#### [Excerpt provided]
Start of Block
Summer is generally a time for running into an air-conditioned theater to watch elaborate escapist fare like “Blade Runner,” “Close Encounters of the Third Kind” and “Harry Potter” flicks. But some arty gems have also snuck into the summer roster through the years, mixing things up in a way that makes it a season with surprise blended into your CGI popcorn.
Here are the 10 finest hot-weather entertainments of all time.
A sort of female answer to “The Hangover,” this outrageous marital romp was an unexpected treat as it veered from interesting character study to hilarious gross-out comedy to well-earned bonding experience. The cast — including Kristen Wiig, Maya Rudolph, and Oscar-nominated Melissa McCarthy — couldn’t have been better as the diverse and funny bunch of rice queens.
“The Lion King” (1994)
Summer is a big time for animated films that draw out the whole darned family, but this one towered over the rest because it mixed fun hijinks with great majesty, plus a classic score of pop songs and ballads by Elton John and Tim Rice. Rarely does a cartoon elicit such a mix of playful fun and stirring dramatics. In fact, Simba’s coming of age story was so well received that the Broadway puppet version is still packing ’em in like meerkats.
“Moonrise Kingdom” (2012)
Summer movies don’t have to be about car chases and strange walks in the woods. This Wes Anderson film was a gentle, funny and utterly delightful comedy about a pair of kids who flee their New England town, leading to a frantic search involving characters played by the Anderson ensemble — Bruce Willis, Edward Norton, Tilda Swinton, Frances McDormand, Bill Murray and Jason Schwartzman. Whenever things seemed like they could go in the direction of “a little too twee,” Anderson pulled back the reins and kept the magic going — and glowing.
End of Block
#### [Work to be completed]
Using the article on summer movies above, name the two people credited with the pop songs and ballads in "The Lion King."

#### [Dataset content]
Start of Block
{"formula": "Tl2PdS2 (thallium palladium sulfide)", "sg": "No. 36", "xc": "PET-OMat-S (machine-learned potential)", "remark": "without LO-TO splitting", "top optical phonon [cm-1]": 302}
{"formula": "Co-Pt compound Co2Pt7", "sg": "No. 162", "xc": "DFT-PBEsol", "remark": "without LO-TO splitting", "top optical phonon [cm-1]": 214}
{"formula": "La-Au compound La3Au2", "sg": "No. 139", "xc": "hybrid DFT (HSE06)", "remark": "doubtful: it relaxed to a cell whose proportions differ from the given one's by over 8%", "lowest optical phonon at the zone centre (negative if imaginary) [cm⁻¹]": 41.54}
{"formula": "MgLaPt2Al2", "sg": "P-3m1", "xc": "hybrid DFT (HSE06)", "lowest optical phonon at the zone centre (negative if imaginary) [cm⁻¹]": 68.31}
{"formula": "Mg3Y4Sn", "sg": "R-3m", "case": "-1.6% uniaxial strain along [11-20]", "xc": "DFT (r2SCAN)", "lattice constant c [Å]": 26.20, "density [g/cm³]": 4.256, "mean distance to the nearest neighbour [Å]": 3.213, "shortest distance from Sn to its first shell of neighbours [Å]": 3.244, "longest distance from Sn to its first shell of neighbours [Å]": 3.266, "mean transverse strain [%]": 0.465}
{"formula": "ZnO", "sg": "P63mc", "xc": "GW (G0W0 from PBE)", "calculated smallest direct gap [eV]": 1.829, "experiment": "ZnO (wurtzite, P63mc): band gap = 3.2 eV"}
{"formula": "MgSnSeTe", "sg": "P3m1", "xc": "SCAN", "calculated band gap [eV]": 0.00}
{"formula": "PbZnTe2 (lead zinc telluride)", "sg": "No. 160", "case": "+2% biaxial strain parallel to (0001), zero out-of-plane strain", "xc": "HSE06+D3", "calculated smallest direct gap [eV]": 1.119, "energy relative to the unstrained cell [meV/atom]": 5.899, "mean in-plane stress, positive in tension [GPa]": 1.310}
{"formula": "Bi2SbTe3", "sg": "No. 164", "case": "-4.5% [0001] uniaxial strain", "xc": "PET-OMat-S+D3(BJ) (machine-learned potential)", "energy relative to the unstrained cell [meV/atom]": 4.825, "uniaxial stress, positive in tension [GPa]": -1.083}
{"formula": "Au8Ge (gold germanide)", "sg": "No. 139", "xc": "DFT-PBEsol", "shear modulus (Hill average) [GPa]": 14.34, "Young's modulus (Hill average) [GPa]": 41.75, "elastic constant C11 [GPa]": 167.4, "elastic constant C12 [GPa]": 147.0, "elastic constant C13 [GPa]": 153.9, "elastic constant C33 [GPa]": 169.0}
{"formula": "Nb-Mo-Co compound Nb6MoCo", "sg": "No. 47", "xc": "DFT (r2SCAN)", "density [g/cm³]": 8.847, "mean distance to the nearest neighbour [Å]": 2.769, "lattice constant a [Å]": 3.242, "lattice constant b [Å]": 6.378, "lattice constant c [Å]": 6.465, "mean distance from the Co site to its 8 nearest neighbours [Å]": 2.747}
{"formula": "CsRb3Cu2Sn2", "sg": "Pm", "case": "+1% biaxial strain in the (010) plane", "xc": "DFT (r2SCAN)", "volume [Å³/atom]": 40.3}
End of Block
#### [Your solution]
Elton John and Tim Rice.